One of the reasons I don’t mind teaching the kinds of classes I taught today on what’s supposed to be a day off are that it’s fun to teach students who actually want to learn English.
The students are part of a program that is preparing them to study in the USA, the UK or Australia. Rather than participate in the full time version of the course, they’ve taken on extra homework–in theory anyway, if not always in practice–and opted to give up their Sundays while they stay in their regular high schools.
Every now and then university students join the program, but that’s less common. This is good because the age difference often leads to creepy situations where a guy is flirting with a woman and talking about how his plans are to go to graduate school and she’s like “Grandpa, can I like graduate high school first? I’m like 17 or something.” (I saw this happen and then encouraged the heartbroken guy to 1) be more aware of his surroundings; 2) lead with the age check; and 3) recognize that going to graduate school isn’t sexy.)

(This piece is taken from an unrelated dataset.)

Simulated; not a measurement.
{"formula": "Ca3Fe2Cu2As4", "space_group": "P2/c", "property": "Bader charges", "method": {"name": "r²SCAN, with Bader's analysis of the density", "program": "our DFT code", "known_error": "In our tests on over 100 crystals, our DFT code's and VASP's mean charges of an element differed by 0.01 e in the median, and by about 0.3 e at most, in perchlorates, where our DFT code's match a calculation with all the electrons."}, "notes": ["Sites are numbered by element in the order of the structure's list, and are given only where an element's atoms differ by 0.05 e or more.", "A Bader charge is not an oxidation state: in a salt it's usually smaller, and in an alloy it also counts how the atoms share the space.", "Our own script averages the atoms' charges, and gives any maximum of the density on a bond between two like atoms of a non-metal or metalloid to those atoms.", "Electrons between the atoms, as in an electride, count as an atom's unless the density has a maximum there.", "The remaining notes are on the crystal's structure and ground state.", "r²SCAN puts the magnetic metals Cr, Fe and Co too low in energy beside many of their compounds, so one that has been made can seem unstable, most of all where that element is among its competing phases.", "r²SCAN can give a metal moments that are too large, or that the real one lacks, and can choose the wrong order."], "structure": {"cell": {"a": 15.048, "b": 4.094, "c": 7.075, "beta": 90.72}, "sites": [["Ca", "2e", 0, 0.2502, 0.25], ["Ca", "4g", 0.2701, 0.2403, 0.2571], ["Fe", "4g", 0.4497, 0.2286, 0.593], ["Cu", "4g", 0.1363, 0.2512, 0.9204], ["As", "4g", 0.1333, 0.2496, 0.5868], ["As", "4g", 0.3899, 0.2713, 0.9281]], "relaxed_in": "r²SCAN", "starting_structure": "a calculated one from the Alexandria database"}, "values": {"mean_charges_e": {"Ca": 1.43, "Fe": 0.59, "Cu": -0.15, "As": -1.29}, "charges_of_unlike_sites_e": {"As1": -1.26, "As2": -1.33}, "mean_basin_volumes_Å3": {"Ca": 13.7, "Fe": 14.4, "Cu": 16.9, "As": 28.6}}, "ground_state": {"method": "r²SCAN", "program": "our DFT code", "energy_above_hull_meV_per_atom": 8, "magnetic_order": "antiferromagnetic"}, "notes_on_the_results": {"notes": ["The remaining notes are on the crystal's structure and ground state.", "The crystal's relaxation began in space group P-3m1 with 11 atoms in the primitive cell, and didn't keep that symmetry."]}, "run_times": {"this_property": ["Our DFT code, r²SCAN single point with Bader charges (44 atoms, 144 k-points, spin-polarised): 7.3 min on 16 vCPUs (AMD EPYC)."]}}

The school itself has an English Only rule that applies to the entire floor, even during breaks. The Japanese staff also conduct business in English. If Japanese is required, they take the student to a different room.
The students try to sneak in some Japanese yet don’t realize how loud their sudden silence sounds. They also use the Japanese skill of communicating without talking, a skill that involves expressions, frowns, lip reading and possible proof of ESP. I’ve seen Japanese have five minute conversations like that. The problem is, I was the only one who can’t understand it; everyone else in the room could making it less secret than it could have been.
I’ll teach the class at least one more time, possible two, and then try to lobby for a few more. I may lose a Sunday but it’s easy work and pays well. It’s also fun to chat with students in English.